The auditor’s report takes a “very technical reading” of what encapsulates realignment funding, Fresno County officials said in their formal response. There was a “fundamental disconnect” between the auditor’s findings and the longstanding interpretation and practice among counties divvying up the money for the past 10 years, they said.
Kathleen Howard, the correction board’s executive director, called for lawmakers to give the board more direction. She said the auditor’s more expansive interpretation “makes little sense.”
The auditor’s office disagrees.
“We stand by our report’s conclusion that the corrections board’s interpretation of the scope of public safety realignment is overly narrow,” the report says.
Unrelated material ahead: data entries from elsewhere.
## the aqueous equilibrium [SbF5(OH)]⁻ + HF ⇌ [SbF6]⁻ + H2O
ωB97M-V/SMD//B3LYP-D4 with 12 explicit outer waters results
remark: not checked against measurements, and ωB97M-V/SMD's mean absolute error on binding constants is 1.8 log units
log10 of the equilibrium constant at 25 °C: -1.9
standard Gibbs energy of reaction at 25 °C: 10.9 kJ/mol

## gaseous S2Cl2, name: disulfur dichloride
ωB97M-V//ωB97X-D3(BJ) results
Cl 3p share of the extra electron's orbital in the relaxed anion: 52 %
S 3p share of the extra electron's orbital in the relaxed anion: 44 %
root-mean-square radius of the extra electron's orbital in the relaxed anion: 2.1 Å

## a Si dangling bond (backed by two Ge and one O) near the interface of HfO2/SiO2 on Si0.75Ge0.25(001) strained to Si, 0.4 Å into the Si0.75Ge0.25 from interface 4, the lower (001) face of Si0.75Ge0.25 against SiO2, total charge 0, reaction: Si-H + H2O → Si-OH + H2
HSE results
remark: one path at one site in one model; the molecule starts bonded to another atom; the products have a lower arrangement; not checked against measurements
reaction energy (final less initial state): 0.99 eV

## gas-phase dissociative electron attachment e⁻ + SiMeI → SiMe + I⁻
r2SCAN-D4//ωB97X-D3(BJ) results
remark: not checked against measurements
thermochemical threshold energy at 0 K: 0.07 eV

## hexagonal ruthenium metal (Ru) (P6<sub>3</sub>/mmc, hexagonal), substitutional Hf impurity
r2SCAN + defect scattering theory results
residual resistivity in the dilute limit (averaged over directions): 4.48 μΩ cm per at.%
residual resistivity in the dilute limit (along a): 4.82 μΩ cm per at.%
residual resistivity in the dilute limit (along c): 3.79 μΩ cm per at.%

## one H sitting in an O vacancy of amorphous Ga-Zn oxide having Ga:Zn = 2:1, mean over 8 sites with 3 Ga around the site, Fermi level at the conduction band minimum, against ½O2 and ½H2
HSE results
remark: a learned potential made the glass; not checked against measurements; some of its traps are shallow in r2SCAN, and may ionise in a larger cell
formation energy (charge -1): 4.37 eV

## rock salt AlN with Mg on 12.5% of the cation sites and Hf on 12.5% of the cation sites, stress-free, one quasi-random Al36Mg6Hf6N48 cell
LDA results
remark: the same calculation in r2SCAN+rVV10 missed its lab check
energy relative to the wurtzite phase: 60.6 meV per formula unit

## Ge–Si bond cleavage in GeH<sub>2</sub>(SiH<sub>3</sub>)-SiH<sub>3</sub> (a cluster model of SiGe) by H<sub>3</sub>PO<sub>4</sub> in aqueous solution, direct mechanism with no adduct intermediate, 3 additional explicit waters, etchant concentration 1 mol/L
ωB97M-V/SMD//B3LYP-D4 results
remark: this method missed its lab check; ωB97M-V's barriers for Ge and SiGe are far above those from measured etch rates
gas-phase electronic part of the Gibbs energy barrier at 25 °C: 86.8 kJ/mol
continuum solvation part of the Gibbs energy barrier at 25 °C: 46.1 kJ/mol
zero-point part of the Gibbs energy barrier at 25 °C: -3.5 kJ/mol
thermal enthalpy part of the Gibbs energy barrier at 25 °C: -2.3 kJ/mol
entropic (-TΔS) part of the Gibbs energy barrier at 25 °C: 58.9 kJ/mol

## non-crystalline In-Ga oxide of metal composition In:Ga = 1:1, Ga atom (bonded to 4 O; 3.85 Å from the defect) at interstitial H (charge -1; as H on metal; nearest metals Ga at 1.8 Å, In at 2.0 Å, In at 2.7 Å, In at 3.1 Å and In at 3.4 Å)
HSE06 on r2SCAN geometries results
remark: such values missed their lab check; a learned potential made the glass; usually not the lowest form at this charge; includes a lasting rearrangement of the glass
quadrupole coupling C_Q of ⁷¹Ga: 14.2 MHz

## aqueous half-reaction [MoOF5]⁻ + e⁻ ⇌ [MoOF5]²⁻
PBE0-D3(BJ)/SMD//B3LYP-D4 with 12 explicit outer waters results
remark: the method's mean absolute error on like measurements is 0.19 V
standard reduction potential vs SHE: 1.01 V

## trigonal Ti<sub>3</sub>O (P-31c, trigonal)
r2SCAN+rVV10//rev-vdW-DF2 results
remark: not checked against measurements
harmonic free energy of formation at 200 °C (from solid Ti and O2 gas at 1 bar): -1.437 eV/atom
harmonic free energy of formation at 300 °C (from solid Ti and O2 gas at 1 bar): -1.409 eV/atom
harmonic free energy of formation at 400 °C (from solid Ti and O2 gas at 1 bar): -1.381 eV/atom

## solid Ga2(NMe2)4(Me)2, type: molecular crystal, space group: P21/c, Z (primitive): 4, model: ordered (actual crystal disordered)
r2SCAN-D4//rev-vdW-DF2 results
remark: the same calculation in rev-vdW-DF2 missed its lab check on differences between like compounds; melting and decomposition are ignored; this method overstates metal-organics' vapor pressures, on average over tenfold
log10 of the vapor pressure in Pa (25 °C): -0.1
log10 of the vapor pressure in Pa (75 °C): 2.4
log10 of the vapor pressure in Pa (125 °C): 4.2
sublimation temperature at a vapor pressure of 1 Torr: 343 K

## second transition state in the aqueous cleavage of the Si-Si bond of Si(SiH3)2(OH)-SiH3 (a cluster model of silicon) by HF, 4 further explicit waters, etchant at 1 mol/L, associative path; at this point: Si-Si breaks
B3LYP-D4/C-PCM results
Si-Si distance (bond to the leaving group): 3.478 Å
magnitude of the imaginary frequency: 122 cm-1

## 4H-silicon carbide (P6<sub>3</sub>mc, hexagonal), N incorporated on the C sublattice paired with a missing C atom, 4H polytype, charge 0, spin 1/2, on the hexagonal site of C and the quasi-cubic site of C, about Cs symmetry, nucleus: C with 4 Si at 1.87 to 1.89 Å, 1.88 Å from the atom with the most spin, mean of 2 alike
DD-PBE0 on HSE06 geometries results
isotropic ¹³C hyperfine coupling a: 6.44 MHz
axial ¹³C hyperfine coupling b (A∥ = a + 2b): 2.01 MHz
net spin on the atom (in its Voronoi cell): 0.018 electrons

## hexagonal gallium(III) nitride, F incorporated on the N sublattice paired with P incorporated on the N sublattice, q = 0
r²SCAN results
remark: such values missed their lab check, which had only other elements
initial-state Ga 2p binding-energy shift from the perfect crystal (one atom 1.8 Å from the defect's centre): -0.15 eV
initial-state Ga 2p binding-energy shift from the perfect crystal (one atom 2.5 Å from the defect's centre, the lower in value of 2 sorts there): 0.52 eV
initial-state Ga 2p binding-energy shift from the perfect crystal (one atom 2.5 Å from the defect's centre, the higher in value of 2 sorts there): 0.59 eV
initial-state Ga 2p binding-energy shift from the perfect crystal (mean over 2 atoms 2.7 Å from the defect's centre): 0.11 eV
initial-state Ga 2p binding-energy shift from the perfect crystal (one atom 3.0 Å from the defect's centre): 0.11 eV
initial-state Ga 2p binding-energy shift from the perfect crystal (one atom 3.3 Å from the defect's centre): -0.08 eV

## La<sub>2</sub>O<sub>3</sub> with an amorphous structure, reaction La-O + HF → La-F + H-O of one molecule with one La-O bond, breaking one 2.36 Å bond, chosen for its low saddle-point energy, between an attacked La with 6 O ligands and a leaving O linking 3 La at 106° and 106° to the bond
r2SCAN+rVV10 results
remark: this method missed its lab check on reaction energies; a learned potential made the glass; other bonds change too; the search is unsure in glasses with a metal; the molecule falls apart with no barrier; the attacked bond doesn't fully break
free energy of reaction (each gas at 1 bar, 25 °C): -2.15 eV
free energy of reaction (each gas at 1 bar, 400 °C): -1.64 eV
free energy of reaction (each gas at 1 bar, 900 °C): -0.98 eV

Surge in Jail Deaths in Fresno Since 2011
For the reports that do exist, counties release broad outlines of how they parcel the money out every year. But their disclosures provide little to no detail on how agencies spent the funds and whether they’ve reduced recidivism or improved social services.
Both the impact of the spending and the money itself can be difficult to track due to the opaque nature of reporting on the spending, the audit says.
“Fresno could not provide expenditure reports that readily identify how much its sheriff’s office and probation department spent from any public safety realignment account, including the Community Corrections account, because its accounting system does not track its expenses in a manner that would allow it to provide this information,” the auditor’s office wrote.
More than a year ago, state Sen. Sydney Kamlager, D-Los Angeles, requested the audit and included Fresno County in her request because of a surge in jail deaths in the years since the 2011 realignment. She referenced the reporting from The Sacramento Bee and ProPublica that found the number of in-custody deaths doubled in the seven years since realignment compared to the seven years prior — a finding the auditor’s office also noted.
She also included Los Angeles County in her request because of ongoing tension between the board of supervisors and the sheriff, and she included Alameda County because an ongoing audit demand was turned down.
“While dismayed by the audit’s findings and delay, I hope it will give the boards of supervisors for these counties the tools they need to exact real change,” Kamlager said Thursday. “Advocates have been fighting for this information for a while.”
“What’s happening right now in these counties is not only unjust, but a disservice to our communities. It’s more than just about housing people. The sheriff’s departments have a duty to provide care and to rehabilitate those individuals who walk through their doors. That simply is not happening, while billions of dollars are being left on the table.”